FOM: Re: comments on Steel's "large cardinals needed/apprecator:!:
Lee J. Stanley
ljs4 at CS1.CC.Lehigh.EDU
Fri Nov 21 23:08:21 EST 1997
I would like to offer what I hope would be recognized as a friendly amendment
to Steve's post. I would suggest inserting "currently" before
most occurrences of "applicable", in which case one of his
(and Feferman's) main theses, that all of (currently) applicable
mathematics can be done in W becomes a reasonably precise, though
ultimately sociological, statement, for which there is probably
a fair amount of evidence.
However, to go from there to the suggestion that it might be ok
for (currently) scientifically applicable mathematics and pure mathematics
to go their separate ways seems dangerously ahistorical, and
probably, ultimately more dangerous to the progress of science
than to the progress of pure mathematics.

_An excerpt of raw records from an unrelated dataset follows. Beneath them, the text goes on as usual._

Machine-learning estimates:

When the (001) surface of Sb2N3O (Fddd) (from the bulk band edges) is calculated with ML-r2SCAN+rVV10, the E_vac − E_VBM is 4.87 eV.

When SrAuFe (P6_3mc) is calculated with ML-HSE, the predicted energy band gap is 0.00 eV.

We ran ML-r²SCAN on LaPd2Pt2 (P4mm) and found that its room-temperature resistivity is 23.5 μΩ·cm.

When K2MnV2Sn5O15 (P3m1) (evaluated at temperature T = 300 K) is calculated with ML-r²SCAN, the lattice thermal conductivity without isotope scattering is 3.4 W/(m K).

We ran ML-r2SCAN+rVV10 with HSE06 band edges on Al(001) on LaAlO3(10−10) (rhombohedral perovskite structure) and found that its barrier height ΦBn is 1.31 eV.

When RbScZn7Ag6S12 (I2_12_12_1) is calculated with ML-r2SCAN+rVV10, the bulk modulus K is 66 GPa.

When the Ti6NiAs2(11-22) surface (P-62m) is calculated with ML-r²SCAN, the surface energy γ is 1.95 J m⁻².

We ran an ML model of the study of a defect (r2SCAN+rVV10, against HSE06's band edges) on a hydrogen interstitial defect in InGaSb2 (P-4m2) (remark: further charges may be stable) and found that its ΔHf of the defect at EF = E_VBM + Eg/2 in its most favorable growth limit is 1.80 eV.

When the AlAs/Al0.3125Ga0.6875As0.8125P0.1875 heterojunction, coherently strained to (001)-oriented In0.0625Ga0.9375P is calculated with ML-HSE06 with spin–orbit coupling (remark: this method failed a lab check), the ΔEc (Al0.3125Ga0.6875As0.8125P0.1875 relative to AlAs) is 0.37 eV.

We ran ML-HSE06 with spin–orbit coupling on the InxGa1−xAs (x = 0.3125)/Al0.9375Ga0.0625As0.875P0.125 heterojunction, coherently strained to (001)-oriented GaAs (remark: this method failed a lab check) and found that its ΔEv (In0.3125Ga0.6875As relative to Al0.9375Ga0.0625As0.875P0.125) is 0.72 eV.

When Fm-3m HfC(100) on R-3m CaCN2(01-12) is calculated with ML-r2SCAN+rVV10 with HSE06 band edges (remark: this method failed a lab check), the barrier height ΦBn is 2.67 eV.

We ran ML-r²SCAN on SrLa4Al4SiO15 (Cmmm) and found that its electronic part of the relative permittivity (εel) is 4.19.

We ran ML-RPBE on the (100) surface of La3Hg (Pm-3m) and found that its adsorption energy of atomic hydrogen at the GGA-RPBE level is -0.63 eV.

When nickel at the sodium position in beta-NaBH4 (P4_2/nmc) is calculated with ML-DD-RSH-CAM (remark: further charges may be stable), the acceptor ionization energy (0/-1) is 8.31 eV.

We ran ML-r²SCAN on the TaNbFeOsSb2(110) surface (Pmm2) and found that its surface energy γ is 2.08 J m⁻².

When the La4FeGe(20-1) surface (C2/c) is calculated with ML-r²SCAN, the work function is 2.74 eV.

When non-crystalline SiBN:H (4 at.% Si, 61 at.% B, 13 at.% N and 22 at.% H, density 2.294 g/cm³) is calculated with ML-r2SCAN+rVV10 (remark: a learned potential made the glass), the formation energy per atom (E_form) is -0.11 eV atom⁻¹.

When lanthanum at the silver position in AgCuIn2S4 (P2_1) is calculated with ML-HSE (remark: further charges may be stable), the (+1/0) CTL above the VBM is 1.22 eV.

We ran ML-HSE06 with spin–orbit coupling on the CdS1−xSex (x = 0.9375)/In0.9375Al0.0625As0.5625Sb0.4375 heterojunction, coherently strained to (110)-oriented GaSb (remark: this method failed a lab check) and found that its ΔEv (CdS0.0625Se0.9375 relative to In0.9375Al0.0625As0.5625Sb0.4375) is -1.31 eV.

We ran ML-r²SCAN on MgPdSb6 (C2/m) and found that its predicted energy band gap is 0.00 eV.

We ran ML-r2SCAN with HSE06's shift on non-crystalline Te-Ge (8 at.% Ge, balance Te) (remark: a learned potential made the glass; this method failed a lab check) and found that its predicted Tauc band gap is 0.50 eV.

We ran ML-r²SCAN on the Cs3As2Te4(011) surface (P2_1/c) and found that its E_vac − E_VBM is 3.90 eV.

We ran an ML model of the study of a defect (r2SCAN, against HSE06's band edges) on Ga on B's site in BeBPS (R3m) (remark: further charges may be stable) and found that its ΔHf of the defect at EF = E_VBM + Eg/2 in its most favorable growth limit is 1.29 eV.

We ran ML-r²SCAN on the BaLa2CoS5(211) surface (I4/mcm) (from the bulk band edges) and found that its E_vac − E_VBM is 5.14 eV.

We ran ML-r2SCAN+rVV10 with HSE06 band edges on tetragonal ZrSiSe(001)/rhombohedral InGaZnO4(11-20) (remark: this method failed a lab check) and found that its barrier height ΦBn is 0.92 eV.

When ZrAl3FeIrRu (P4212) is calculated with ML-r²SCAN, the bulk modulus K is 172 GPa.

We ran ML-r²SCAN on the K2ThTeO6(110) surface (Fm-3m) (from the bulk band edges) and found that its E_vac − E_VBM is 6.62 eV.

We ran ML-r2SCAN+D3 on non-crystalline S-Se-Sb-Si (12 at.% Se, 10 at.% Sb and 7 at.% Si, balance S) (remark: a learned potential made the glass) and found that its formation energy per atom (ΔEf) is -0.10 eV atom⁻¹.

When the GaAs1−xSbx (x = 0.0625)/Si1−xGex (x = 0.15625) heterojunction, coherently strained to (001)-oriented Ge is calculated with ML-HSE06 with spin–orbit coupling (remark: this method failed a lab check), the ΔEv (GaAs0.9375Sb0.0625 relative to Si0.84375Ge0.15625) is 0.07 eV.

When Fm-3m Ag(111) on Cc Cu2SiS3(010) is calculated with ML-r2SCAN+rVV10 with HSE06 band edges (remark: this method failed a lab check), the barrier height ΦBn is 1.53 eV.

When LuHfScFe9B6 (P6/mmm) is calculated with ML-r²SCAN, the room-temperature resistivity is 43.9 μΩ·cm.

Even if, after the fact, it is possible to scrape away and get
down to W to save most currently applicable mathematics, that
is NOT the route which led to notions like "group" just happening
to be lying around when physics grew to the point of being to use
them (need them?). And the WAY THINGS HAPPENED has some importance,
I think, and is related to the robustness issue I raised in my last
post. Would anyone seriously contend that the development of mathematics
within W would have been anything near as successful as the development
we have known in a more "freewheeling" setting (setting aside, for
the moment, the unlikelihood of ever formulating such systems except
as a result of analysis of practice in more robust and natural systems)?

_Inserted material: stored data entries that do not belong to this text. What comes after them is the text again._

Predictions of a model fitted to DFT for real and hypothetical materials (not simulated directly).

YRh/Si(111) interface, with interfacial Bi / ML-r2SCAN with HSE06 band edges (remark: this method failed a lab check) / n-type Schottky barrier 0.32 eV
Ni3Sn4/AlGaAs2(110) interface / ML-r2SCAN with HSE06 band edges (remark: this method failed a lab check) / n-type Schottky barrier 0.99 eV
PdSn3/ZnSe(001) interface / ML-r2SCAN with HSE06 band edges (remark: this method failed a lab check) / n-type Schottky barrier 1.02 eV
BaSi6 on Si(110), with segregated Sr / ML-r2SCAN with HSE06 band edges (remark: this method failed a lab check) / n-type Schottky barrier 0.56 eV
LaSe/GaP(001) interface / ML-r2SCAN with HSE06 band edges (remark: this method failed a lab check) / n-type Schottky barrier 1.21 eV
AuCu3 on CdS(0001) / ML-r2SCAN with HSE06 band edges (remark: this method failed a lab check) / n-type Schottky barrier 0.40 eV
NbB2/3C-SiC(110) interface / ML-r2SCAN with HSE06 band edges (remark: this method failed a lab check) / n-type Schottky barrier 0.64 eV
ZrGa2/F-terminated diamond(111) interface / ML-r2SCAN with HSE06 band edges (remark: this method failed a lab check) / n-type Schottky barrier 0.43 eV
HfN on β-Ga2O3(-201) / ML-r2SCAN with HSE06 band edges (remark: this method failed a lab check) / n-type Schottky barrier -0.31 eV
ErGa2/Ge(001) interface / ML-r2SCAN with HSE06 band edges (remark: this method failed a lab check; 4f levels left out) / n-type Schottky barrier 0.30 eV
ZrOs2 on 3C-SiC(001) / ML-r2SCAN with HSE06 band edges (remark: this method failed a lab check) / n-type Schottky barrier 0.46 eV
ScAu/In2AsP(001) interface / ML-r2SCAN with HSE06 band edges (remark: this method failed a lab check) / n-type Schottky barrier -0.26 eV
Ni4B3/4H-SiC(000-1) interface / ML-r2SCAN with HSE06 band edges (remark: this method failed a lab check) / n-type Schottky barrier 1.14 eV
Zr3Ga2/Si(110) interface / ML-r2SCAN with HSE06 band edges (remark: this method failed a lab check) / n-type Schottky barrier 0.31 eV
Fe2B/Si(001) interface, with interfacial As / ML-r2SCAN with HSE06 band edges (remark: this method failed a lab check) / n-type Schottky barrier 0.40 eV
TaRh3/O-terminated diamond(111) interface / ML-r2SCAN with HSE06 band edges (remark: this method failed a lab check) / n-type Schottky barrier 3.65 eV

Values estimated by a neural network for materials that may not exist:

We ran ML-HSE06 hybrid DFT on SrSO3 [Pnma] and found that its high-frequency dielectric constant ε∞ is 2.84.

When tetragonal Co₁₂Cu₃BiO₂₄ [P4₁, #76] is calculated with ML-r²SCAN+U+rVV10 and HSE06, the high-frequency dielectric constant ε∞ is 7.07.

When monoclinic CaZn₇Ge₇SeO₂₅ [C2/c, #15] is calculated with ML-r2SCAN meta-GGA, the high-frequency dielectric constant ε∞ is 3.65.

When tetragonal Ac₂Po₅O₁₃ [I4̄m2, #119] is calculated with ML-HSE06 hybrid DFT, the high-frequency dielectric constant ε∞ is 5.34.

When orthorhombic Ho₂CoO₄ [Pnma, #62] is calculated with ML-r²SCAN+U and PBEsol+U, the high-frequency dielectric constant ε∞ is 4.32.

We ran ML-r2SCAN meta-GGA on orthorhombic Tb₂MnZn₅Se₅S₄ [Imma, #74] and found that its electronic dielectric permittivity εel (r2SCAN meta-GGA) is 6.67.

We ran ML-HSE06 hybrid DFT on C6H20CuN10 [P-1] and found that its high-frequency dielectric constant ε∞ is 2.64.

We ran ML-r²SCAN and r²SCAN+rVV10 on monoclinic C₁₆H₈Ag₂F₆N₂O₄ [C2/c, #15] and found that its high-frequency dielectric constant ε∞ is 3.08.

This said, identification of systems such as W as sufficient to account
for fairly large, fairly coherent pieces of current mathematical practice,
which correlate well with what is currently applicable, has to be of
interest in the mapping out of the axiomatic terrain. This has always seemed
to me to be one of the main concerns of foundations.
What is objectionable is to identify these pieces with all the
mathematics that ever-will/is-ever-likely-to be applicable to science.